Comment: ACM International Conference on Content-Based Multimedia Indexing (CBMI '23)

AI Summary

This paper introduces a novel approach for detecting Out-of-Context (OOC) image-caption pairs in news by leveraging generative image models. The method involves generating synthetic images from captions and then comparing their perceptual similarity to identify cheapfakes. The authors also contribute two new datasets comprising images generated by DALL-E 2 and Stable Diffusion to facilitate further research in this area.

Abstract

The growth of misinformation and re-contextualized media in social media and news leads to an increasing need for fact-checking methods. Concurrently, the advancement in generative models makes cheapfakes and deepfakes both easier to make and harder to detect. In this paper, we present a novel approach using generative image models to our advantage for detecting Out-of-Context (OOC) use of images-caption pairs in news. We present two new datasets with a total of $6800$ images generated using two different generative models including (1) DALL-E 2, and (2) Stable-Diffusion. We are confident that the method proposed in this paper can further research on generative models in the field of cheapfake detection, and that the resulting datasets can be used to train and evaluate new models aimed at detecting cheapfakes.

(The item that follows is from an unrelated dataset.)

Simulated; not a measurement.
{"formula": "CoP3", "space_group": "Im-3", "property": "an error bar on a formation energy", "method": {"name": "BEEF-vdW's ensemble, starting from the crystal as relaxed in r²SCAN", "program": "VASP 6.6.1", "settings": {"compare": "elements"}, "run_in": "BEEF-vdW", "as_run": ["Energies in BEEF-vdW, by VASP. Each spread is one standard deviation over its ensemble of functionals, with the structures and densities held.", "The crystal was relaxed again in BEEF-vdW, without spin, as its ground state had no moments, and its volume grew by 2.0%."], "by_quantity": ["formation energy: BEEF-vdW, with its ensemble's spread"], "in_general": "The crystal, its elements and competing phases are relaxed in BEEF-vdW, a trained functional with an ensemble of variants (Wellendorff et al., 2012). Of our 124 nonmagnetic compounds, 65% had a measured enthalpy within one spread. BEEF-vdW's formation enthalpies were 0.18 eV per atom too shallow for insulators, 0.12 for carbides, nitrides and borides, and about right for intermetallics. The spread misses errors that all variants share, as in NiO. VASP gives the energies, their parts, forces and stresses, and ASE makes the ensemble's members from the parts. Our own scripts step the structures to their minima, take differences between phases, and work out the members' spread and shares."}, "notes": ["Energies in BEEF-vdW, by VASP. Each spread is one standard deviation over its ensemble of functionals, with the structures and densities held.", "It wasn't set against any competing phase."], "structure": {"cell": {"a": 7.69}, "sites": [["Co", "8c", 0.25, 0.25, 0.25], ["P", "24g", 0, 0.1455, 0.3479]], "relaxed_in": "r²SCAN", "starting_structure": "a measured one from the Crystallography Open Database"}, "values": {"formation_energy_in_BEEF-vdW_in_eV_per_atom": -0.442, "spread_of_the_formation_energy_over_BEEF-vdW's_ensemble_in_eV_per_atom": 0.111}, "notes_on_the_results": {"notes": ["The crystal was relaxed again in BEEF-vdW, without spin, as its ground state had no moments, and its volume grew by 2.0%.", "Formation energy: −0.442 eV per atom, with a spread of 0.111, from ferromagnetic hcp Co (space group P6_3/mmc) and black P (space group Cmce; measured enthalpies start from red P or else from white P, which lies higher)."], "on_the_method": {"uncertainty_of_the_calculation": {"formation energy": "0.11 eV per atom"}}}, "run_times": {"this_calculation": ["VASP, BEEF-vdW single point, 2 runs (16 atoms): 17 s (3×3×3 k-mesh, light settings) and 88 s (6×6×6 k-mesh) on 32 vCPUs (AMD EPYC).", "The learned potential PET-OMat, finite-difference Hessian to precondition DFT's relaxation (16 atoms): 9 s on 4 vCPUs (Intel Xeon).", "VASP, BEEF-vdW relaxation (16 atoms, 5×5×5 k-mesh, 3 steps): 1.9 min on 32 vCPUs (Intel Xeon).", "VASP, BEEF-vdW single point with its error ensemble (16 atoms, 6×6×6 k-mesh): 81 s on 32 vCPUs (AMD EPYC).", "VASP, BEEF-vdW single point with its error ensemble, 2 runs: 27 s (4 atoms, 216 k-points) and 63 s (2 atoms, 5,733 k-points, spin-polarised) on 16 vCPUs (AMD EPYC).", "Together these used 3.0 vCPU-hours."]}}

We run a preliminary qualitative and quantitative analysis to evaluate the performance of each image generation model for this task, and evaluate a handful of methods for computing image similarity.


Key findings
The study found that utilizing only object encoders for image similarity generally outperformed combining them with object detection models, offering better accuracy and runtime. The CLIP model achieved the best overall performance, with accuracy up to 68.2% on the DALL-E 2 generated dataset. While the performance difference between DALL-E 2 and Stable Diffusion was negligible, the method demonstrated limitations in capturing contradictions within caption pairs.
Approach
The proposed method generates synthetic images from news captions using DALL-E 2 and Stable Diffusion. Perceptual similarity between these generated images (or generated vs. original images) is then computed using feature extraction techniques. This involves object encoders (e.g., CLIP, ResNet, EfficientNet) and optionally object detection models (e.g., MASK-RCNN, YOLO) to create feature vectors, whose similarity is measured using Cosine Similarity to classify image-caption pairs as OOC or Not-Out-of-Context (NOOC).
Datasets
COSMOS dataset, custom datasets generated using DALL-E 2 and Stable Diffusion (totaling 6800 images).
Model(s)
UNKNOWN
Author countries
Norway